### [AIM OF THE TASK]
The listing must be reproduced in full, exactly as it stands.

### [DATA EXCERPT]
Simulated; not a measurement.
{"formula": "NiCu4Au", "space_group": "C2/m", "property": "plasma frequency and Fermi velocity", "method": {"name": "r²SCAN", "program": "The DFT code and BoltzTraP2 26.3.1", "known_error": "In our tests on 28 metals, its plasma frequencies missed the measured ones by 13% in the median and were mostly too high, most of all in the magnets Fe and FeSn, at 1.7 and 2.6 times the measured."}, "notes": ["BoltzTraP2 interpolated the bands from 2018 irreducible k-points. The sums over the Fermi surface are at 300 K, without spin–orbit coupling. The plasma frequency is Drude's, unscreened. All electrons are taken to have one mean free path λ, which isn't calculated. Correlations that make electrons heavier are left out."], "values": {"plasma_frequency_eV": 6.21, "rms_fermi_velocity_1e5_m_per_s": 6.8, "resistivity_times_mean_free_path_1e-16_ohm_m2": 9.07, "lowest_plasma_frequency_eV": 5.93, "highest_plasma_frequency_eV": 6.6, "resistivity_times_mean_free_path_along_best_axis_1e-16_ohm_m2": 8.39, "resistivity_times_mean_free_path_along_worst_axis_1e-16_ohm_m2": 9.46}, "structure": {"cell": {"a": 8.154, "b": 3.617, "c": 5.27, "beta": 107.96}, "sites": [["Ni", "2a", 0, 0, 0], ["Cu", "4i", 0.3283, 0, 0.1536], ["Cu", "4i", 0.3362, 0, 0.6844], ["Au", "2c", 0, 0, 0.5]], "relaxed_in": "r²SCAN", "starting_structure": "a calculated one from the Alexandria database"}, "ground_state": {"method": "r²SCAN", "program": "dft", "energy_above_hull_meV_per_atom": 40, "magnetic_order": "none"}, "notes_on_the_results": {"notes": ["The plasma frequency is 6.60 eV along a, 6.09 along b and 5.93 normal to the ab plane, with a root mean square of 6.21. On their own k-mesh, these sums have 0.39 states per eV and atom at the Fermi level.", "The resistivity times λ is 8.39 × 10⁻¹⁶ Ω m² at 6° from a, 9.45 along b and 9.46 at 6° from the normal to the ab plane, with a harmonic mean of 9.07."]}, "run_times": {"this_property": ["r²SCAN single point with band energies (6 atoms, 648 k-points, bands at 262 k-points): 24 s on 4 vCPUs (AMD EPYC).", "r²SCAN single point with band energies, 5 runs (6 atoms, 648 k-points): from 12 s (bands at 320 k-points) to 18 s (bands at 1,009 k-points) on 16 vCPUs (AMD EPYC), summing to 73 s.", "BoltzTraP2, band interpolation and Boltzmann transport, 3 runs (6 atoms, 5 bands): from 14 s (262 irreducible k-points) to 36 s (2,018 irreducible k-points) on 4 vCPUs (AMD EPYC), summing to 64 s.", "Together these used 25 vCPU-minutes."]}}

-5.478], [-9.0, 9.002, -3.786], [-4.5, 4.501, -3.786], [-4.5, 9.002, -3.786], [0.0, 0.0, -3.786], [0.0, 4.501, -3.786], [-11.251, 9.002, -2.317], [-6.75, 4.501, -2.317], [-6.75, 9.002, -2.317], [2.25, 4.501, -2.317], [-2.25, 4.501, -2.317], [-6.75, 11.252, -0.846], [-2.25, 6.751, -0.846], [-6.75, 6.751, -0.846], [-11.251, 11.252, -0.846], [-2.25, 2.25, -0.846], [-9.0, 6.751, 0.846], [0.0, 6.751, 0.846], [-4.5, 6.751, 0.846], [-9.0, 11.252, 0.846], [0.0, 2.25, 0.846], [-9.0, 9.002, 2.538], [-4.5, 4.501, 2.538], [-4.5, 9.002, 2.538], [0.0, 0.0, 2.538], [0.0, 4.501, 2.538], [-11.251, 9.002, 4.008], [-6.75, 4.501, 4.008], [-6.75, 9.002, 4.008], [2.25, 4.501, 4.008], [-2.25, 4.501, 4.008], [-6.75, 11.252, 5.478], [-2.25, 6.751, 5.478], [-6.75, 6.751, 5.478], [-11.251, 11.252, 5.478], [-2.25, 2.25, 5.478], [-9.033, 6.914, 7.126], [0.011, 6.647, 7.16], [-4.506, 6.719, 7.197], [-9.007, 11.333, 7.224], [0.04, 2.172, 7.196], [-4.849, 9.127, 8.617], [-4.33, 4.384, 8.791], [0.482, 4.407, 8.845], [-9.326, 9.112, 8.919], [-13.42, 9.015, 9.081], [-2.447, 9.065, 9.941], [-1.957, 4.281, 10.101], [-6.953, 8.879, 10.247], [2.41, 4.641, 10.625], [-11.263, 8.943, 10.705], [-2.27, 6.595, 11.134], [-6.299, 6.613, 11.616], [-11.149, 11.306, 12.043], [-7.444, 10.461, 12.33], [-1.129, 2.814, 12.238], [-3.886, 9.142, 12.388], [-4.628, 3.505, 12.536], [1.249, 6.198, 13.722], [-9.618, 8.997, 13.739], [0.448, 0.819, 13.766], [-2.255, 7.176, 13.782], [-5.896, 8.111, 13.834], [-9.311, 11.682, 14.091], [0.747, 3.516, 14.13], [-5.428, 10.785, 14.172], [-6.543, 5.517, 14.312], [-2.975, 4.442, 14.299], [-11.627, 7.993, 14.445], [-0.823, 5.342, 14.504], [2.834, 4.692, 14.634], [-7.982, 7.532, 14.751], [-4.319, 6.506, 14.723], [-9.445, 10.03, 15.823], [-3.102, 2.674, 15.876], [0.538, 1.864, 15.849], [-2.21,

### [ANSWER TO THE EXERCISE]
Simulated; not a measurement.
{"formula": "NiCu4Au", "space_group": "C2/m", "property": "plasma frequency and Fermi velocity", "method": {"name": "r²SCAN", "program": "The DFT code and BoltzTraP2 26.3.1", "known_error": "In our tests on 28 metals, its plasma frequencies missed the measured ones by 13% in the median and were mostly too high, most of all in the magnets Fe and FeSn, at 1.7 and 2.6 times the measured."}, "notes": ["BoltzTraP2 interpolated the bands from 2018 irreducible k-points. The sums over the Fermi surface are at 300 K, without spin–orbit coupling. The plasma frequency is Drude's, unscreened. All electrons are taken to have one mean free path λ, which isn't calculated. Correlations that make electrons heavier are left out."], "values": {"plasma_frequency_eV": 6.21, "rms_fermi_velocity_1e5_m_per_s": 6.8, "resistivity_times_mean_free_path_1e-16_ohm_m2": 9.07, "lowest_plasma_frequency_eV": 5.93, "highest_plasma_frequency_eV": 6.6, "resistivity_times_mean_free_path_along_best_axis_1e-16_ohm_m2": 8.39, "resistivity_times_mean_free_path_along_worst_axis_1e-16_ohm_m2": 9.46}, "structure": {"cell": {"a": 8.154, "b": 3.617, "c": 5.27, "beta": 107.96}, "sites": [["Ni", "2a", 0, 0, 0], ["Cu", "4i", 0.3283, 0, 0.1536], ["Cu", "4i", 0.3362, 0, 0.6844], ["Au", "2c", 0, 0, 0.5]], "relaxed_in": "r²SCAN", "starting_structure": "a calculated one from the Alexandria database"}, "ground_state": {"method": "r²SCAN", "program": "dft", "energy_above_hull_meV_per_atom": 40, "magnetic_order": "none"}, "notes_on_the_results": {"notes": ["The plasma frequency is 6.60 eV along a, 6.09 along b and 5.93 normal to the ab plane, with a root mean square of 6.21. On their own k-mesh, these sums have 0.39 states per eV and atom at the Fermi level.", "The resistivity times λ is 8.39 × 10⁻¹⁶ Ω m² at 6° from a, 9.45 along b and 9.46 at 6° from the normal to the ab plane, with a harmonic mean of 9.07."]}, "run_times": {"this_property": ["r²SCAN single point with band energies (6 atoms, 648 k-points, bands at 262 k-points): 24 s on 4 vCPUs (AMD EPYC).", "r²SCAN single point with band energies, 5 runs (6 atoms, 648 k-points): from 12 s (bands at 320 k-points) to 18 s (bands at 1,009 k-points) on 16 vCPUs (AMD EPYC), summing to 73 s.", "BoltzTraP2, band interpolation and Boltzmann transport, 3 runs (6 atoms, 5 bands): from 14 s (262 irreducible k-points) to 36 s (2,018 irreducible k-points) on 4 vCPUs (AMD EPYC), summing to 64 s.", "Together these used 25 vCPU-minutes."]}}

-5.478], [-9.0, 9.002, -3.786], [-4.5, 4.501, -3.786], [-4.5, 9.002, -3.786], [0.0, 0.0, -3.786], [0.0, 4.501, -3.786], [-11.251, 9.002, -2.317], [-6.75, 4.501, -2.317], [-6.75, 9.002, -2.317], [2.25, 4.501, -2.317], [-2.25, 4.501, -2.317], [-6.75, 11.252, -0.846], [-2.25, 6.751, -0.846], [-6.75, 6.751, -0.846], [-11.251, 11.252, -0.846], [-2.25, 2.25, -0.846], [-9.0, 6.751, 0.846], [0.0, 6.751, 0.846], [-4.5, 6.751, 0.846], [-9.0, 11.252, 0.846], [0.0, 2.25, 0.846], [-9.0, 9.002, 2.538], [-4.5, 4.501, 2.538], [-4.5, 9.002, 2.538], [0.0, 0.0, 2.538], [0.0, 4.501, 2.538], [-11.251, 9.002, 4.008], [-6.75, 4.501, 4.008], [-6.75, 9.002, 4.008], [2.25, 4.501, 4.008], [-2.25, 4.501, 4.008], [-6.75, 11.252, 5.478], [-2.25, 6.751, 5.478], [-6.75, 6.751, 5.478], [-11.251, 11.252, 5.478], [-2.25, 2.25, 5.478], [-9.033, 6.914, 7.126], [0.011, 6.647, 7.16], [-4.506, 6.719, 7.197], [-9.007, 11.333, 7.224], [0.04, 2.172, 7.196], [-4.849, 9.127, 8.617], [-4.33, 4.384, 8.791], [0.482, 4.407, 8.845], [-9.326, 9.112, 8.919], [-13.42, 9.015, 9.081], [-2.447, 9.065, 9.941], [-1.957, 4.281, 10.101], [-6.953, 8.879, 10.247], [2.41, 4.641, 10.625], [-11.263, 8.943, 10.705], [-2.27, 6.595, 11.134], [-6.299, 6.613, 11.616], [-11.149, 11.306, 12.043], [-7.444, 10.461, 12.33], [-1.129, 2.814, 12.238], [-3.886, 9.142, 12.388], [-4.628, 3.505, 12.536], [1.249, 6.198, 13.722], [-9.618, 8.997, 13.739], [0.448, 0.819, 13.766], [-2.255, 7.176, 13.782], [-5.896, 8.111, 13.834], [-9.311, 11.682, 14.091], [0.747, 3.516, 14.13], [-5.428, 10.785, 14.172], [-6.543, 5.517, 14.312], [-2.975, 4.442, 14.299], [-11.627, 7.993, 14.445], [-0.823, 5.342, 14.504], [2.834, 4.692, 14.634], [-7.982, 7.532, 14.751], [-4.319, 6.506, 14.723], [-9.445, 10.03, 15.823], [-3.102, 2.674, 15.876], [0.538, 1.864, 15.849], [-2.21,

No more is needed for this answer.